Bug 433694

Summary:	GFS2 concurrency/caching issues when using ATA Over Ethernet and a local device
Product:	Red Hat Enterprise Linux 5	Reporter:	Dan Kelly <dan>
Component:	kernel	Assignee:	Steve Whitehouse <swhiteho>
Status:	CLOSED NOTABUG	QA Contact:	GFS Bugs <gfs-bugs>
Severity:	low	Docs Contact:
Priority:	low
Version:	5.1	CC:	cluster-maint, edamato
Target Milestone:	---
Target Release:	---
Hardware:	All
OS:	Linux
Whiteboard:
Fixed In Version:		Doc Type:	Bug Fix
Doc Text:		Story Points:	---
Clone Of:		Environment:
Last Closed:	2008-03-03 09:09:57 UTC	Type:	---
Regression:	---	Mount Type:	---
Documentation:	---	CRM:
Verified Versions:		Category:	---
oVirt Team:	---	RHEL 7.3 requirements from Atomic Host:
Cloudforms Team:	---	Target Upstream Version:
Embargoed:

Description Dan Kelly 2008-02-20 21:34:02 UTC

Description of problem:
I create a cluster with 2 nodes.  Node A shares a block device over AoE (using 
vblade) and mounts the gfs2 filesystem on that device.  Node B mounts the 
block device which was exported by Node A.  Filesystem changes (metadata 
and/or file content) is not updated instantly when changes are made.  A and B 
are able to see completly different views of the fs.

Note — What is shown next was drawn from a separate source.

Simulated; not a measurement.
{"formula": "Y3CoGa3Ge2", "space_group": "P-62m", "property": "plasma frequency and Fermi velocity", "method": {"name": "r²SCAN", "program": "The DFT code and BoltzTraP2 26.3.1", "known_error": "In our tests on 28 metals, its plasma frequencies missed the measured ones by 13% in the median and were mostly too high, most of all in the magnets Fe and FeSn, at 1.7 and 2.6 times the measured."}, "notes": ["BoltzTraP2 interpolated the bands from 360 irreducible k-points. The sums over the Fermi surface are at 300 K, without spin–orbit coupling. The plasma frequency is Drude's, unscreened. All electrons are taken to have one mean free path λ, which isn't calculated. Correlations that make electrons heavier are left out.", "These are the figures of the magnetic order that is given, and can change much with that order.", "The remaining notes are on the crystal's structure and ground state.", "r²SCAN puts the magnetic metals Cr, Fe and Co too low in energy beside many of their compounds, so one that has been made can seem unstable, most of all where that element is among its competing phases."], "caution": "The crystal's structure or ground state is in some doubt; see the notes after the results.", "structure": {"cell": {"a": 6.935, "c": 4.12}, "sites": [["Y", "3f", 0.3987, 0, 0], ["Co", "1a", 0, 0, 0], ["Ga", "3g", 0.7734, 0, 0.5], ["Ge", "2d", "1/3", "2/3", 0.5]], "relaxed_in": "r²SCAN", "starting_structure": "a calculated one from the Alexandria database"}, "values": {"plasma_frequency_eV": 2.74, "rms_fermi_velocity_1e5_m_per_s": 4.68, "resistivity_times_mean_free_path_1e-16_ohm_m2": 32.0, "lowest_plasma_frequency_eV": 2.61, "highest_plasma_frequency_eV": 3.0, "resistivity_times_mean_free_path_along_best_axis_1e-16_ohm_m2": 27.2, "resistivity_times_mean_free_path_along_worst_axis_1e-16_ohm_m2": 35.1}, "ground_state": {"method": "r²SCAN", "program": "dft", "energy_above_hull_meV_per_atom": 22, "magnetic_order": "antiferromagnetic", "kind_of_order_is_decided_in_this_method": false}, "notes_on_the_results": {"notes": ["The plasma frequency is 2.61 eV in the ab plane and 3.00 along c, with a root mean square of 2.74. On their own k-mesh, these sums have 0.25 states per eV and atom at the Fermi level.", "The resistivity times λ is 35.1 × 10⁻¹⁶ Ω m² in the ab plane and 27.2 along c, with a harmonic mean of 32.0.", "The remaining notes are on the crystal's structure and ground state.", "The magnetic order is undecided, since the lowest states are too close to rank with confidence. DFT often gives a metal weak moments that the real one lacks, so this one's may not be real."]}, "run_times": {"this_property": ["r²SCAN single point with band energies, 7 runs (18 atoms, 294 k-points, spin-polarised): from 36 s (bands at 32 k-points) to 2.9 min (bands at 320 k-points) on 16 vCPUs (AMD EPYC), summing to 12 min.", "BoltzTraP2, band interpolation and Boltzmann transport, 4 runs (18 atoms): from 3 s (16 bands, 32 irreducible k-points) to 9 s (18 bands, 360 irreducible k-points) on 4 vCPUs (AMD EPYC), summing to 20 s.", "Together these used 3.3 vCPU-hours."]}}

Version-Release number of selected component (if applicable):
gfs2-tools 0.1.38-1.el5
aoe driver in kernel v22 (2.6.18-53) also v32 (2.6.21)
vblade v14

How reproducible:
frequent

Steps to Reproduce:
1.  create cluster as described
2.  open console to Node B.  Mount fs and tail a file
3.  open console to Node A.  Moent fs and append to file
  
Actual results:
No output on Node B

Expected results:
Lines appended in step 3 should echo on Node B

Additional info:

Comment 1 Dan Kelly 2008-02-20 22:00:27 UTC

Both nodes are HP BL20 G2 blades running Centos 5.  The block device is a 
partition on a RAID 1 on the onboard RAID controller.  Node A 
mounts /dev/cciss/c0d0p3.  Node B mounts /dev/etherd/e1.1

Comment 2 Nate Straz 2008-02-20 22:11:52 UTC

What happens when both nodes mount /dev/etherd/e1.1?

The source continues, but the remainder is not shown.